:: READING PASSAGE ::
○ ○ ○ ○

General and administrative expenses for the nine months ended September 30, 2023 increased to $10.0 million compared with $6.6 million in the prior year to date period due to higher allocation of corporate costs and higher insurance, legal and consulting fees reflecting increased corporate activities. Salaries and benefits increased in the current year to date period, mainly due to an increase in the number of employees to support growth of the Company’s operations and increases in remuneration of employees and directors due to an increase in the size and scope of the business operations.
Other Items
The gain on change in fair value of the GM Tranche 2 Agreements derivative liability of $32.8 million was driven by changes in the underlying valuation assumptions, including the decrease as at September 30, 2023 compared to January 30, 2023, of the market price of Old LAC’s shares from $21.99 to $17.01, a decrease in volatility assumption from 58.34% to 49.13%, partially offset by an increase in risk-free rate from 4.77% to 5.68%.

○ ○ ○ ○

:: ACTIVITY ::
Please list every dollar amount given in the passage on general and administrative expenses and other items, in order of appearance.

○ ○ ○ ○

With r²SCAN, we obtain for an O atom (bonded to 3 Ga; 3.68 Å from the defect) at interstitial H (charge +1; as a hydroxyl; nearest metals In at 2.5 Å, In at 2.7 Å, In at 2.7 Å, Zn at 2.7 Å and Ga at 2.7 Å) in amorphous phase of InGaZnO4 (3 K/ps quench) (remark: not checked against measurements; a learned potential made the glass; without the cell's charged background, about 0.2 eV higher per unit of positive charge; with the core hole its sign may differ) an initial-state O 1s core-level shift (CLS) from the mean O binding energy in the defect-free film of 0.92 eV and a ΔEB(O 1s, initial state) with respect to the same site in the defect-free cell of 0.10 eV.
With RPBE//rev-vdW-DF2, we obtain for PH* → H* + P* on Al/Co-terminated CoAl(110) (remark: the saddle is mainly another motion than the bond's breaking) a reaction barrier measured from the adsorbed reactant of 0.39 eV.
With PBEsol, we obtain for the band of the O-H stretch of weakly hydrogen-bonded OH bonded to Si (one mode per cell) at the reacting site after the step O-H* + GaMe3 → O-GaMe2* + CH4 on α-cristobalite SiO2(101) with 4.9 single silanols per nm² (1.6 nm² cell) (remark: the product may have lower forms) a ⟨d⟩ of the stretching bonds of 0.990 Å.
With ωB97M-V//ωB97X-D3(BJ), we obtain for the gas-phase dissociative ionization e⁻ + RhCp(C2Me2) → RhCp⁺ + MeC≡CMe + 2 e⁻ (C2Me2: 2-butyne) (remark: not checked against measurements) a thermochemical onset at 0 K of 8.86 eV.
With RPBE on r2SCAN+rVV10 geometries, we obtain for single V atom on freestanding pristine monolayer 1T-PtSe2 (remark: the same calculation in r2SCAN+rVV10 missed its lab check) a binding energy at the most stable site, relative to the free atom (positive = bound) of 3.97 eV and a transition-state energy relative to the isolated atom, for passage through the sheet of -2.19 eV.
Calculations on gaseous B(CH2SiMe3)Cl2 (name: dichloro(trimethylsilylmethyl)borane) with binary-encounter-Bethe (BEB) theory on Hartree-Fock orbitals with an ωB97M-V threshold (remark: not checked against measurements) yield a total ionisation cross section σ_ion for 100 eV electrons of 21.0 Å², a total ionisation cross section σ_ion for 200 eV electrons of 16.4 Å², a total ionisation cross section σ_ion for 500 eV electrons of 9.44 Å² and a total ionisation cross section σ_ion for 1000 eV electrons of 5.68 Å².
With RPBE//rev-vdW-DF2, we obtain for the reaction Me-amd* + N2H4* → HMe-amd* + NH2NH* on Ru(0001) (HMe-amd: N,N'-dimethylacetamidine, Me-amd: N,N'-dimethylacetamidinate) a reaction barrier referenced to the separately adsorbed reactants of 0.78 eV.
With r2SCAN (VASP), we obtain for Pb on Si's site at the quadruple Shockley stacking fault (4,4) on (0001) in SiC (space group P63mc) (4H polytype, Zhdanov numbers counted towards the Si face, charge 0, relative to its hexagonal site in the bulk) (remark: not checked against measurements) a site energy at 0.9 Å from the fault center toward the anion face (hexagonal stacking) of -0.006 eV, a relative energy of the site with local cubic stacking 1.6 Å from the fault midplane on the cation-face side of 0.081 eV, a site energy at 3.5 Å from the fault center toward the anion face (cubic stacking) of 0.055 eV, a relative energy of the site with local cubic stacking 4.1 Å from the fault midplane on the cation-face side of 0.050 eV and a site energy at 13.5 Å from the fault center toward the anion face (cubic stacking) of 0.092 eV.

Simulation summary

crystal & symmetry & case & method & calculated energy band gap [eV] & observed \\
\hline
β-zirconium nitride chloride & - & biaxially strained by -1.5% in the (0001) plane & hybrid DFT (HSE06) & 2.73 & unstrained ZrNCl (R-3m): band gap 3.0 eV \\
trigonal Se & P3221 & -1.2% biaxial strain in the (0001) plane & LDA (VWN) & 0.26 & unstrained Se (P3121): band gap 1.8 eV (298 K) \\
Zn$_{2}$HfSnO$_{6}$ & #146 & - & HSE06+D3(BJ) & 4.25 & - \\
HfSnSe$_{4}$ & #164 & 1.5 GPa & GW (G₀W₀@PBE) & 0.61 & - \\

First-principles data

## melt-quenched amorphous ZTO (Zn:Sn = 61:39)
r²SCAN+rVV10 results
remark: a learned potential made the glass
specific mass: 6.14 g cm⁻³

## melt-quenched amorphous Ge–As–Se (35 at.% Ge, 5 at.% As and 60 at.% Se)
r²SCAN+rVV10 results
remark: a learned potential made the glass; its conductivities tend to be high
glass-limit thermal conductivity at room temperature from Cahill's formula: 0.28 W/(m K)
Cahill minimum lattice thermal conductivity κ_min at high temperature: 0.29 W/(m K)
longitudinal wave velocity: 2.33 km/s
shear-wave velocity VS: 1.29 km/s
DFT results

With DFT-PBEsol, we obtain for O replacing N (site 1 of 2) in beta-germanium nitride (P6₃/m, hexagonal) (x_O = 6.25%) a length of lattice vector a of 8.096 Å, a cell length c of 3.109 Å, an average bond length at the dopant site (3 nearest neighbors) of 1.917 Å and a change in average atomic volume of 1.721 %.

With DFT-PBEsol, we obtain for trigonal Zn₃S₂Se (P3m1, trigonal) a length of lattice vector a of 3.850 Å, a cell length c of 9.441 Å, a crystal density of 4.647 g cm⁻³, a ⟨dNN⟩ of 2.335 Å and a min. internuclear distance of 2.312 Å.

Calculations on Se substituting for S (site 1 of 3) in Pb3Sn2S5 (C2/m) (1 in 15) with DFT-r2SCAN (remark: doubtful: the cells may differ in a second way, such as a distortion that only some of them made, so their differences needn't come from the stated change) yield a length of lattice vector a of 13.91 Å, a lattice parameter b of 4.184 Å, a cell length c of 10.36 Å, an average bond length at the dopant site (6 nearest neighbors) of 3.044 Å and a change in average atomic volume of 2.042 %.

Calculations on In3Ga4AlP8 (Pm) with DFT-PBE yield a length of lattice vector a of 6.961 Å, a lattice parameter b of 4.007 Å and a cell length c of 13.30 Å.

With DFT-r2SCAN, we obtain for C substituting for B in YRu3B2 (P6/mmm) (8.33% C) a length of lattice vector a of 5.484 Å, a cell length c of 3.008 Å, an average bond length at the dopant site (6 nearest neighbors) of 2.131 Å and a change in average atomic volume of -0.320 %.

Calculations on monoclinic AgIn (C2/m, monoclinic) with DFT-PBE yield a length of lattice vector a of 5.199 Å, a lattice parameter b of 3.588 Å, a cell length c of 4.964 Å, a crystal density of 8.511 g cm⁻³, a ⟨dNN⟩ of 2.909 Å and a conventional unit-cell parameter β of 110.2 degrees.

With rVV10, we obtain for tetragonal ordered Sn₀.₅Ge₀.₅O (P4/nmm, tetragonal) a length of lattice vector a of 3.778 Å and a cell length c of 9.430 Å.

With DFT-r2SCAN, we obtain for orthorhombic K₂Au₃ (Immm, orthorhombic) a length of lattice vector a of 4.905 Å, a lattice parameter b of 5.498 Å, a cell length c of 10.04 Å, a crystal density of 8.211 g cm⁻³, a ⟨dNN⟩ of 2.992 Å and a min. internuclear distance of 2.705 Å. Experimentally, it has a = 4.875, b = 5.454, c = 10.004 Å (single crystal, 291 K, single-crystal X-ray diffraction, on the paper's own axes).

Compound & Space group & System & Functional & Remark & Result \\
\hline
ScTeI7 & P21/c & - & r²SCAN+rVV10 & - & computed band gap 1.61 eV \\
Zr$_2$SiSe$_6$ & #164 & - & r²SCAN+rVV10 & - & mass density 5.12 g cm⁻³; decomposition energy ΔE$_d$ (compound minus competing phases) 82 meV atom⁻¹; cohesive energy (E$_{coh}$) 4.80 eV atom⁻¹ \\
Al$_2$SeF$_4$ & #10 & - & r²SCAN+rVV10 & - & mass density 3.33 g cm⁻³; decomposition energy ΔE$_d$ (compound minus competing phases) 45 meV atom⁻¹; cohesive energy (E$_{coh}$) 5.13 eV atom⁻¹ \\
Co$_4$Ge & #87 & - & r²SCAN & - & magnetic moment per atom 1.39 μ_B/atom \\
W$_3$Ni$_2$Cl$_{14}$ & #2 & - & r²SCAN+U+rVV10 & - & formation energy per atom -1.01 eV atom⁻¹ \\
WMgBaO$_5$ & #14 & - & r²SCAN & - & formation energy per atom -2.80 eV atom⁻¹ \\
Mg2Sc3ZrON5 & Pm & - & r²SCAN & - & incompressibility 192 GPa \\
BeScLiP$_2$ & #156 & - & r²SCAN & - & G 66 GPa; elastic modulus 159 GPa \\
RhNiSe$_4$ & #29 & - & r²SCAN & - & incompressibility 91 GPa \\
Cu$_{19}$Pt$_6$Pd$_7$ & #123 & - & r²SCAN & - & formation energy per atom -0.14 eV atom⁻¹ \\
Ga5RuO4 & C2/m & - & PET-MAD, harmonic, on a structure that the potential relaxed and DFT didn't & - & minimum optical mode frequency at Γ from a machine-learning force field (MLFF, imaginary modes negative) 17 cm^-1; ML-potential frequency of the top Gamma-point phonon excluding the LO shift 802 cm^-1; phonon ω$_{min}$ over cell-doubling q (ML potential, < 0 if imaginary) 8 cm^-1; largest imaginary phonon frequency from a machine-learning potential (given as negative, 0 if none) 0 cm^-1; maximum phonon frequency (machine-learning potential) 802 cm^-1; mean phonon frequency ⟨ω⟩ (MLIP) 310 cm^-1 \\
TiHfSbSe$_6$ & #149 & - & r²SCAN+rVV10 & - & magnetic moment per atom 0.00 μ_B/atom \\
SnAlO$_2$ & #19 & - & r²SCAN+rVV10 & - & magnetic moment per atom 0.00 μ_B/atom \\
CrSrF$_4$ & #140 & - & r²SCAN+U & the magnetic order is undecided & magnetic moment per atom 0.67 μ_B/atom \\
HfCuF$_2$ & #81 & - & r²SCAN & the magnetic order is undecided & maximum magnetic moment on an individual atom 0.20 Bohr magnetons; magnetisation μ$_{0M}$ 0.02 T; spin polarization ratio at the Fermi energy (absolute value) 8 % \\
CoFeSi & #62 & - & r²SCAN & - & mass density 7.16 g cm⁻³; decomposition energy ΔE$_d$ (compound minus competing phases) 193 meV atom⁻¹; cohesive energy (E$_{coh}$) 4.88 eV atom⁻¹; N(E$_F$) 0.47 per eV per atom \\
AlRu$_4$Co$_3$ & #229 & - & r²SCAN & - & maximum magnetic moment on an individual atom 2.29 Bohr magnetons; magnetisation μ$_{0M}$ 1.24 T; spin polarization ratio at the Fermi energy (absolute value) 18 %; lowest energy among non-FM spin configurations, referenced to FM 33 meV per magnetic atom \\
Ti$_2$Si$_5$ & #63 & - & r²SCAN & - & volume per atom 16.0 Å³/atom \\
MoVCuI$_6$ & #43 & - & r²SCAN+U+rVV10 & - & computed direct gap E$_g$^dir 1.72 eV \\
BeH$_5$B & #20 & - & r²SCAN & - & volume per atom 10.2 Å³/atom \\
TiGa$_2$ZnO$_6$ & #8 & - & r²SCAN & - & computed band gap 2.54 eV \\
AgNiO3 & R-3 & double counting: following, bands: r2scan, kelvin: 600 & r²SCAN+DMFT at 600 K & - & minimum of the magnetic-ion character at the VBM and at the CBM (DMFT, 0 if gapless or if the gap is set by a wide band) 0.00 % \\
RuMg$_2$SrH$_8$ & #164 & - & the RPA on a reaction (on r²SCAN's orbitals) & - & reaction energy for H$_2$ release in the random phase approximation 0.91 eV per molecule \\
AlW$_2$B$_2$ & #65 & (041)-oriented surface & PBEsol & - & specific surface energy 2.59 J/m^2 \\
When the (100) surface of AgCu2Al [Pmmn] (8.6 Å film) is calculated with r²SCAN, the surface energy per unit area is 1.29 J/m2.
When a Pb_Al center (3-fold site) in IrAl₃ [#194] (with 16.7% lead) is calculated with r²SCAN, the average DOS within approximately ±0.4 eV of the Fermi level is 0.277 states/eV per atom.
We ran r2SCAN+SOC on a Hg_Au center in BaAu₃Ga₂ [#191] (substituted fraction x = 1/18) (remark: doubtful: it includes the strain energy of another functional's geometry) and found that its ΔE_sub is 0.48 eV.
When a neutral Mg-on-Zn antisite (site 1 of 4) in MgHgZn4S6 [P3m1] (36-atom cell) is calculated with GGA-PBEsol, the computed largest energy gap near the Fermi level is 1.018 eV and the computed energy gap between occupied and unoccupied states is 1.018 eV.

Computed values

According to r²SCAN, CsCl-type MgPd(221) surface (Pm-3m) has a surface energy of 1.37 J/m².

According to GGA-PBEsol, B4CrMg(101) surface (Pbam) has a surface energy of 2.76 J/m².

According to r2SCAN+rVV10, the (211) surface of orthorhombic-I ZrO2 (Pbca) has a surface energy of 1.49 J/m². In the lab, ZrO2 (monoclinic, P21/c) shows a mean surface energy of 3.4 J/m² (surface enthalpy, anhydrous surface, averaged over facets, calorimetry on nanoparticles).

According to r²SCAN, rock-salt lead polonide(100) surface has a surface energy of 0.21 J/m².

According to r²SCAN, B2CoFe4P(114) surface (I4/mcm) has a surface energy of 2.11 J/m².

According to r²SCAN, Mn2Pd9Ta(001) surface (I4/mmm) has a surface energy of 1.48 J/m².

At the r2SCAN+rVV10 level, PSe2(21-2) surface (P21) shows a surface energy of 0.20 J/m².

At the r²SCAN level, F13Na5Zr2(20-1) surface (C2/m) shows a surface energy of 0.37 J/m².

According to r2SCAN+rVV10, La2Te(001) surface (Pnma) (remark: perhaps lowered by a distortion) has a surface energy of 0.80 J/m².

According to r²SCAN, CdO6Pb2Te(31-1) surface (C2/c) has a surface energy of 0.73 J/m².

At the r²SCAN level, HfRh2Sc(211) surface (Fm-3m) shows a surface energy of 1.79 J/m².

According to r²SCAN, the (411) surface of MnZn8 (I4/mmm) (remark: perhaps lowered by a distortion) has a surface energy of 0.84 J/m².

At the r²SCAN level, GaO6Tb3(221) surface (Cmc21) (remark: may be polar) shows a surface energy of 1.28 J/m².

According to r²SCAN, AlN3Sr3(10-12) surface (P63/m) has a surface energy of 0.77 J/m².

At the r²SCAN level, BNbOs(001) surface (Pbam) shows a surface energy of 3.66 J/m².

According to r2SCAN+rVV10, AsInS(001) surface (Pnma) has a surface energy of 0.21 J/m².

According to r²SCAN, the (102) surface of Fe7GaAl4 (Cm) has a surface energy of 1.92 J/m².

According to r²SCAN, NiO4Te(110) surface (P2/c) has a surface energy of 1.18 J/m².

At the r²SCAN level, C2HfTa3(0001) surface (P-3m1) shows a surface energy of 3.01 J/m².

According to r²SCAN, Fe13Pt3(100) surface (Amm2) has a surface energy of 2.39 J/m².

According to r²SCAN, the (20-21) surface of V2IrC (P63/mmc) has a surface energy of 2.68 J/m².

According to r²SCAN, AlO5Ti2(20-3) surface (C2/m) has a surface energy of 0.86 J/m².

At the r²SCAN level, Fe6GeV(0001) surface (R-3m) shows a surface energy of 2.06 J/m².

At the r²SCAN level, inverse Heusler CoFe2Ga(331) surface shows a surface energy of 2.12 J/m².

At the r2SCAN+rVV10 level, GeHLaZn(20-21) surface (P3m1) shows a surface energy of 1.36 J/m².

According to r2SCAN+rVV10, the (010) surface of SrCa3Mg4Si8O24 (P2) has a surface energy of 1.24 J/m².

According to r2SCAN+U, a (101) slab of nickel(II) antimonate (NiSb2O6) (P42/mnm) has a surface energy of 1.59 J/m².

According to r²SCAN, AlTa3(211) surface (Pm-3n) has a surface energy of 2.26 J/m².

At the r²SCAN level, L12 Pd3Y(110) surface (Pm-3m) shows a surface energy of 1.63 J/m².

According to r²SCAN, AsSc2Se(20-21) surface (P63/mmc) has a surface energy of 1.01 J/m².

According to r²SCAN, the (100) surface of CuHg2AlS4 (I-42m) has a surface energy of 0.43 J/m².

At the r²SCAN level, the (001) surface of BaMg5Au3 (Cmcm) shows a surface energy of 0.78 J/m².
Computed values

crystal; case; functional; remark; ¹⁷O quadrupolar coupling constant C_Q [MHz]; quadrupole asymmetry parameter η
InGaZnO₄ in the amorphous phase; "O atom (bonded to 2 In and 2 Zn; 2.61 Å from the defect) at an O vacancy holding one H (charge +1; as H on metal; the missing O was bonded to 1 In and 2 Ga; nearest metals Ga at 1.9 Å, Ga at 2.1 Å, In at 2.3 Å, Zn at 2.8 Å and Zn at 3.1 Å)"; r2SCAN; "such values missed their lab check; a learned potential made the glass; includes a lasting rearrangement of the glass"; -1.97; 0.82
* SrRhZnIn in R3m, Au<sub>Rh</sub> defect, 1 in 8: r²SCAN substitutional energy -0.27 eV
* TlNiGaF<sub>6</sub> in P312: HISS net magnetic moment μ 0.22 μB per atom
* ZrSnS<sub>4</sub>, neutral S<sub>Sn</sub> defect in a sheet, 36-atom cell: r²SCAN (remark: doubtful) IP 6.94 eV
* Hg<sub>5</sub>Se<sub>2</sub>Te<sub>3</sub> in I-4m2, (100)-oriented surface, 6.8 Å film: r²SCAN IP 5.16 eV
* LaNiRhSn2 in P4/nmm, (100) surface, 4.4 Å film: PET-OMat-S (machine-learned potential) surface formation energy 0.89 J m⁻²
* SnGe in P6<sub>3</sub>mc: GGA-PBEsol DOS near E<sub>F</sub> (about ±0.2 eV) 0.039 states/eV per atom
* InAlTe<sub>3</sub> in P2<sub>1</sub>/c, (010)-oriented surface, 16.2 Å film: HSE (remark: doubtful: the cells may differ in a second way, such as a distortion that only some of them made, so their differences needn't come from the stated change) IP 5.97 eV
* orthorhombic CaNbO<sub>3</sub>, (001)-oriented surface, 8.2 Å film: BLYP workfunction 2.27 eV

First-principles data

Ta4Pd2N [Fd-3m]
functional: DFT-r2SCAN
volume-normalised absorption cross-section of a small spherical particle in water over 400–700 nm: 12 μm²/μm³
volume-normalised absorption cross-section of a small spherical particle in water over 700–1350 nm: 4.4 μm²/μm³

MoMnB2 [Amm2]
functional: DFT-r2SCAN
volume-normalised absorption cross-section of a small spherical particle in water over 400–700 nm: 13 μm²/μm³
volume-normalised absorption cross-section of a small spherical particle in water over 700–1350 nm: 3.8 μm²/μm³

Gd2Pd6Si [R-3m]
functional: DFT-r2SCAN
volume-normalised absorption cross-section of a small spherical particle in water over 400–700 nm: 16 μm²/μm³
volume-normalised absorption cross-section of a small spherical particle in water over 700–1350 nm: 6.3 μm²/μm³

Mg3ZnBi [P2_1/m]
functional: DFT-r2SCAN
volume-normalised absorption cross-section of a small spherical particle in water over 400–700 nm: 11 μm²/μm³
volume-normalised absorption cross-section of a small spherical particle in water over 700–1350 nm: 4.2 μm²/μm³

TiCoGa5 [P4/mmm]
functional: DFT-r2SCAN
volume-normalised absorption cross-section of a small spherical particle in water over 400–700 nm: 11 μm²/μm³
volume-normalised absorption cross-section of a small spherical particle in water over 700–1350 nm: 5.8 μm²/μm³

Zr2Fe3Cu [P63/mmc]
functional: DFT-r2SCAN
volume-normalised absorption cross-section of a small spherical particle in water over 400–700 nm: 12 μm²/μm³
volume-normalised absorption cross-section of a small spherical particle in water over 700–1350 nm: 3.4 μm²/μm³

ZrNiPt [Cmcm]
functional: DFT-r2SCAN
volume-normalised absorption cross-section of a small spherical particle in water over 400–700 nm: 13 μm²/μm³
volume-normalised absorption cross-section of a small spherical particle in water over 700–1350 nm: 4.0 μm²/μm³

YRh3P2 [C2/m]
functional: DFT-r2SCAN
volume-normalised absorption cross-section of a small spherical particle in water over 400–700 nm: 14 μm²/μm³
volume-normalised absorption cross-section of a small spherical particle in water over 700–1350 nm: 4.5 μm²/μm³

Y2Au4GaAl3 [P-4m2]
functional: DFT-r2SCAN
volume-normalised absorption cross-section of a small spherical particle in water over 400–700 nm: 21 μm²/μm³
volume-normalised absorption cross-section of a small spherical particle in water over 700–1350 nm: 5.8 μm²/μm³

MoGa5 [R-3c]
functional: DFT-r2SCAN
volume-normalised absorption cross-section of a small spherical particle in water over 400–700 nm: 7.2 μm²/μm³
volume-normalised absorption cross-section of a small spherical particle in water over 700–1350 nm: 3.8 μm²/μm³

HfTa5Mo6 [Immm]
functional: DFT-r2SCAN
volume-normalised absorption cross-section of a small spherical particle in water over 400–700 nm: 14 μm²/μm³
volume-normalised absorption cross-section of a small spherical particle in water over 700–1350 nm: 4.0 μm²/μm³

Mg2Pd9Zn [P4/mmm]
functional: DFT-r2SCAN
volume-normalised absorption cross-section of a small spherical particle in water over 400–700 nm: 17 μm²/μm³
volume-normalised absorption cross-section of a small spherical particle in water over 700–1350 nm: 5.1 μm²/μm³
DFT results

amorphous Si39Hf37Al24 oxide by r2SCAN+rVV10 (remark: a learned potential made the glass) → harmonic phonon specific heat at 500 K 0.527 J g⁻¹ K⁻¹, harmonic phonon specific heat at 600 K 0.553 J g⁻¹ K⁻¹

○ ○ ○ ○

:: TASK OUTPUT ::
- $10.0 million
- $6.6 million
- $32.8 million
- $21.99
- $17.01